Chapter 6 focusses primarily on Synge’s interest in the productive potential of the counterfactual. By embracing what modernity regards as failure ‒ social outcasts, for instance ‒ or as illogical ‒ a community welcoming a man who says he killed his father ‒ Synge’s plays challenge the dominant ideas of rationality that underpin modernity’s overarching frame. By ending on the exclusion of the characters that stand for other, non-rational, non-productive modes of being and knowing and by presenting the death of the cultural formation they represent as impending, the narratives of plays such as The Well of the Saints and The Shadow of the Glen highlight the depleting effects of the suppression or annihilation of these alternate epistemologies. Contrary to such narratives, however, the performance practices that are embedded within the plays advocate for the coexistence of a diversity of modes of vision and of knowledge. Embodied behaviour, which is at the heart of the theatrical performance, functions itself as an alternative epistemology. Through the shift of epistemology which they encourage, Synge’s plays celebrate the wonderful, utopian possibilities and alternatives to a capitalist modernity that performance opens up.

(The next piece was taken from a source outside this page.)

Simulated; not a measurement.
{"formula": "Zn2Fe3VO8", "space_group": "C2/m", "property": "infrared spectrum", "method": {"name": "r²SCAN+U (U = 2.5 eV on Fe and 1 eV on V), from the harmonic vibrations at Γ and the Born charges, with those charges from Berry phases, and with the electronic permittivity in HSE06", "program": "dft", "known_error": "In our tests of r²SCAN on 200 measured infrared and Raman lines of 41 crystals, half of the frequencies were within 1.6% and nine in ten within 7%, soft ones worst, but no intensity was compared with a measurement; none of those tests was on a magnet."}, "notes": ["In our tests HSE06's electronic permittivity was 5% below the measured one in MnO, and 7 to 25% below PBEsol+U's in four oxides.", "By symmetry, the optical modes are 9Ag + 6Bg, seen in Raman spectra alone; and 10Au + 14Bu, seen in infrared spectra alone.", "Only a few kinds of bond are examined in naming a mode's motion, so it may also stretch others.", "The magnetic order has less symmetry than the atoms, and the modes are averaged over its domains, so any splitting that it causes is left out.", "The lines are at their harmonic, transverse frequencies. Stability away from Γ wasn't calculated. Intensities are areas, averaged over directions and for a mole of the formula as it's written. A relative one has the largest as 100, and is null where symmetry forbids the line. Brackets give the direction of the field that is absorbed. Only the main shares of the kinetic energy are given.", "The remaining notes are on the crystal's structure and ground state.", "In our tests on oxides, the gap in r²SCAN with a U missed measured ones by 0.5 eV on average, and was about as often too wide as too narrow.", "r²SCAN+U can choose the wrong magnetic order, or give one to a crystal that really has none.", "With a U, an order of the d orbitals can distort a crystal far more than it really does."], "caution": "Some of these results are doubtful; see the notes after them.", "values": {"infrared_active_lines": 24, "strongest_line_cm-1": 354, "its_intensity_km_per_mol": 1632, "total_intensity_km_per_mol": 11048, "highest_polar_longitudinal_frequency_cm-1": 668, "lines": [{"frequency_cm-1": 123, "symmetry": "Au (∥ b)", "relative_intensity": 0, "raman_active": false, "kinetic_energy": "Fe 93%"}, {"frequency_cm-1": 138, "symmetry": "Au (∥ b)", "relative_intensity": 0, "raman_active": false, "kinetic_energy": "Fe 72%, V 18%"}, {"frequency_cm-1": 146, "symmetry": "Bu (⊥ b)", "relative_intensity": 0, "raman_active": false, "kinetic_energy": "Fe 70%, V 19%"}, {"frequency_cm-1": 150, "symmetry": "Au (∥ b)", "relative_intensity": 0, "raman_active": false, "kinetic_energy": "Zn 44%, Fe 43%"}, {"frequency_cm-1": 161, "symmetry": "Bu (⊥ b)", "relative_intensity": 6, "raman_active": false, "kinetic_energy": "Zn 45%, Fe 29%"}, {"frequency_cm-1": 173, "symmetry": "Bu (⊥ b)", "relative_intensity": 3, "raman_active": false, "kinetic_energy": "Zn 55%, Fe 21%"}, {"frequency_cm-1": 175, "symmetry": "Ag", "relative_intensity": null, "raman_active": true, "kinetic_energy": "Zn 94%"}, {"frequency_cm-1": 176, "symmetry": "Bg", "relative_intensity": null, "raman_active": true, "kinetic_energy": "Zn 95%"}, {"frequency_cm-1": 179, "symmetry": "Ag", "relative_intensity": null, "raman_active": true, "kinetic_energy": "Zn 94%"}, {"frequency_cm-1": 216, "symmetry": "Au (∥ b)", "relative_intensity": 5, "raman_active": false, "kinetic_energy": "Fe 63%, V 31%"}, {"frequency_cm-1": 230, "symmetry": "Bu (⊥ b)", "relative_intensity": 11, "raman_active": false, "kinetic_energy": "Fe 62%, V 31%"}, {"frequency_cm-1": 304, "symmetry": "Au (∥ b)", "relative_intensity": 68, "raman_active": false, "kinetic_energy": "Fe 52%, Zn 22%, O 20%"}, {"frequency_cm-1": 315, "symmetry": "Bu (⊥ b)", "relative_intensity": 78, "raman_active": false, "kinetic_energy": "Fe 49%, O 23%, Zn 20%"}, {"frequency_cm-1": 327, "symmetry": "Bg", "relative_intensity": null, "raman_active": true, "kinetic_energy": "O 100%"}, {"frequency_cm-1": 330, "symmetry": "Ag", "relative_intensity": null, "raman_active": true, "kinetic_energy": "O 100%"}, {"frequency_cm-1": 336, "symmetry": "Bg", "relative_intensity": null, "raman_active": true, "kinetic_energy": "O 100%"}, {"frequency_cm-1": 338, "symmetry": "Bu (⊥ b)", "relative_intensity": 45, "raman_active": false, "kinetic_energy": "Fe 53%, O 27%"}, {"frequency_cm-1": 345, "symmetry": "Bg", "relative_intensity": null, "raman_active": true, "kinetic_energy": "O 100%"}, {"frequency_cm-1": 354, "symmetry": "Bu (⊥ b)", "relative_intensity": 100, "raman_active": false, "kinetic_energy": "O 51%, Fe 27%, V 15%"}, {"frequency_cm-1": 356, "symmetry": "Au (∥ b)", "relative_intensity": 81, "raman_active": false, "kinetic_energy": "O 76%, Fe 20%"}, {"frequency_cm-1": 360, "symmetry": "Au (∥ b)", "relative_intensity": 4, "raman_active": false, "kinetic_energy": "O 89%"}, {"frequency_cm-1": 367, "symmetry": "Ag", "relative_intensity": null, "raman_active": true, "kinetic_energy": "O 100%"}, {"frequency_cm-1": 373, "symmetry": "Bu (⊥ b)", "relative_intensity": 54, "raman_active": false, "kinetic_energy": "O 73%, Fe 22%"}, {"frequency_cm-1": 393, "symmetry": "Bu (⊥ b)", "relative_intensity": 35, "raman_active": false, "kinetic_energy": "Fe 45%, O 39%"}, {"frequency_cm-1": 404, "symmetry": "Au (∥ b)", "relative_intensity": 36, "raman_active": false, "kinetic_energy": "O 80%"}, {"frequency_cm-1": 424, "symmetry": "Bu (⊥ b)", "relative_intensity": 61, "raman_active": false, "kinetic_energy": "O 37%, V 36%, Fe 26%", "motion": "stretches V–O"}, {"frequency_cm-1": 434, "symmetry": "Ag", "relative_intensity": null, "raman_active": true, "kinetic_energy": "O 95%", "motion": "stretches Zn–O"}, {"frequency_cm-1": 459, "symmetry": "Ag", "relative_intensity": null, "raman_active": true, "kinetic_energy": "O 95%", "motion": "stretches Zn–O"}, {"frequency_cm-1": 459, "symmetry": "Bg", "relative_intensity": null, "raman_active": true, "kinetic_energy": "O 97%", "motion": "stretches Zn–O"}, {"frequency_cm-1": 480, "symmetry": "Au (∥ b)", "relative_intensity": 0, "raman_active": false, "kinetic_energy": "O 99%"}, {"frequency_cm-1": 480, "symmetry": "Bu (⊥ b)", "relative_intensity": 2, "raman_active": false, "kinetic_energy": "O 98%"}, {"frequency_cm-1": 533, "symmetry": "Bu (⊥ b)", "relative_intensity": 14, "raman_active": false, "kinetic_energy": "O 81%", "motion": "stretches Zn–O"}, {"frequency_cm-1": 540, "symmetry": "Au (∥ b)", "relative_intensity": 37, "raman_active": false, "kinetic_energy": "O 80%", "motion": "stretches Zn–O and V–O"}, {"frequency_cm-1": 554, "symmetry": "Bu (⊥ b)", "relative_intensity": 36, "raman_active": false, "kinetic_energy": "O 82%", "motion": "stretches Zn–O"}, {"frequency_cm-1": 561, "symmetry": "Bg", "relative_intensity": null, "raman_active": true, "kinetic_energy": "O 99%"}, {"frequency_cm-1": 574, "symmetry": "Ag", "relative_intensity": null, "raman_active": true, "kinetic_energy": "O 99%"}, {"frequency_cm-1": 577, "symmetry": "Ag", "relative_intensity": null, "raman_active": true, "kinetic_energy": "O 99%"}, {"frequency_cm-1": 637, "symmetry": "Bu (⊥ b)", "relative_intensity": 0, "raman_active": false, "kinetic_energy": "O 94%", "motion": "stretches Zn–O"}, {"frequency_cm-1": 666, "symmetry": "Ag", "relative_intensity": null, "raman_active": true, "kinetic_energy": "O 100%", "motion": "stretches Zn–O"}]}, "structure": {"cell": {"a": 10.323, "b": 5.95, "c": 5.955, "beta": 124.81}, "sites": [["Zn", "4i", 0.3736, 0, 0.1227], ["Fe", "2a", 0, 0, 0], ["Fe", "4f", 0.25, 0.25, 0.5], ["V", "2c", 0, 0, 0.5], ["O", "4i", 0.238, 0, 0.2571], ["O", "4i", 0.2421, 0, 0.7215], ["O", "8j", 0.0087, 0.2288, 0.2628]], "relaxed_in": "r²SCAN+U (U = 2.5 eV on Fe and 1 eV on V)", "starting_structure": "a guess, made by putting other elements into another crystal's structure, and relaxing or resizing it with learned potentials"}, "ground_state": {"method": "r²SCAN+U", "program": "dft", "energy_above_hull_meV_per_atom": 0, "magnetic_order": "antiferromagnetic", "kind_of_order_is_decided_in_this_method": false}, "notes_on_the_results": {"notes": ["The second strongest line, at 356 cm⁻¹, is 81% as strong as the strongest, so a small error could make them change places.", "The Born charges, as means over directions and each element's atoms, are 2.38 for Zn, 3.63 for Fe, 2.79 for V and −2.30 for O. A line's dipole needn't follow from the mean Born charges, since their principal values run from 2.76 to 5.22 for Fe and from 1.90 to 3.92 for V.", "The remaining notes are on the crystal's structure and ground state.", "The crystal's structure is within 0.1 Å of space group R-3m.", "The crystal's relaxation began in space group R-3m with 14 atoms in the primitive cell, and didn't keep that symmetry.", "The magnetic order is undecided, since the lowest states are too close to rank with confidence.", "The gap depends on the order: in r²SCAN+U and on the same k-points, another state, with a net moment of 13.0 μB per formula unit, has a gap that is 0.40 eV narrower."]}, "run_times": {"this_property": ["r²SCAN+U finite-difference Γ-point phonons with their ground state (28 atoms, 81 k-points, spin-polarised): 34 min on 16 vCPUs (AMD EPYC).", "r²SCAN+U single point with Berry-phase polarisation, 51 runs (28 atoms, 7×7×7 k-mesh, spin-polarised): 91 s to 8.9 min each on 16 vCPUs, summing to 3.0 h.", "HSE06 single point (28 atoms, 30 k-points, spin-polarised): 16 min on 16 vCPUs (Intel Xeon).", "HSE06 DFPT permittivity and Born charges with their ground state (28 atoms, 30 k-points, further k-points of its own for the field's response, spin-polarised): 9.5 min on 32 vCPUs (AMD EPYC).", "Together these used 67 vCPU-hours."]}}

Chapter 2 looks into the ethical and political issues attached to the performance of ethnicity. It relates Synge’s engagement with Ireland’s national theatre project to the larger historical and cultural context in which performances of ethnicity were given: international exhibitions, for instance. This is all the more relevant as Ireland itself was still at the time the objects of such performances. The chapter starts by considering the 1907 Dublin International Exhibition at Herbert Park as a public display of Ireland’s modernity. It then ties Synge’s adaptation to the modern stage of a ritual performance practice such as keening to his interest in the ethnographic sideshow of the Somali Village that he witnessed as he visited the Dublin International Exhibition. The chapter reads Synge’s fascination for the war-song of the Somali performers, which in a letter to Maire O’Neill he compares to 'some of the keens on Aran', as evidence of his preoccupation with the capacity of ritual performance to undermine the potentially subjugating structures within which such performance is sometimes framed, whether those structures be the stage of a national theatre or the performance space of a native village in an international exhibition.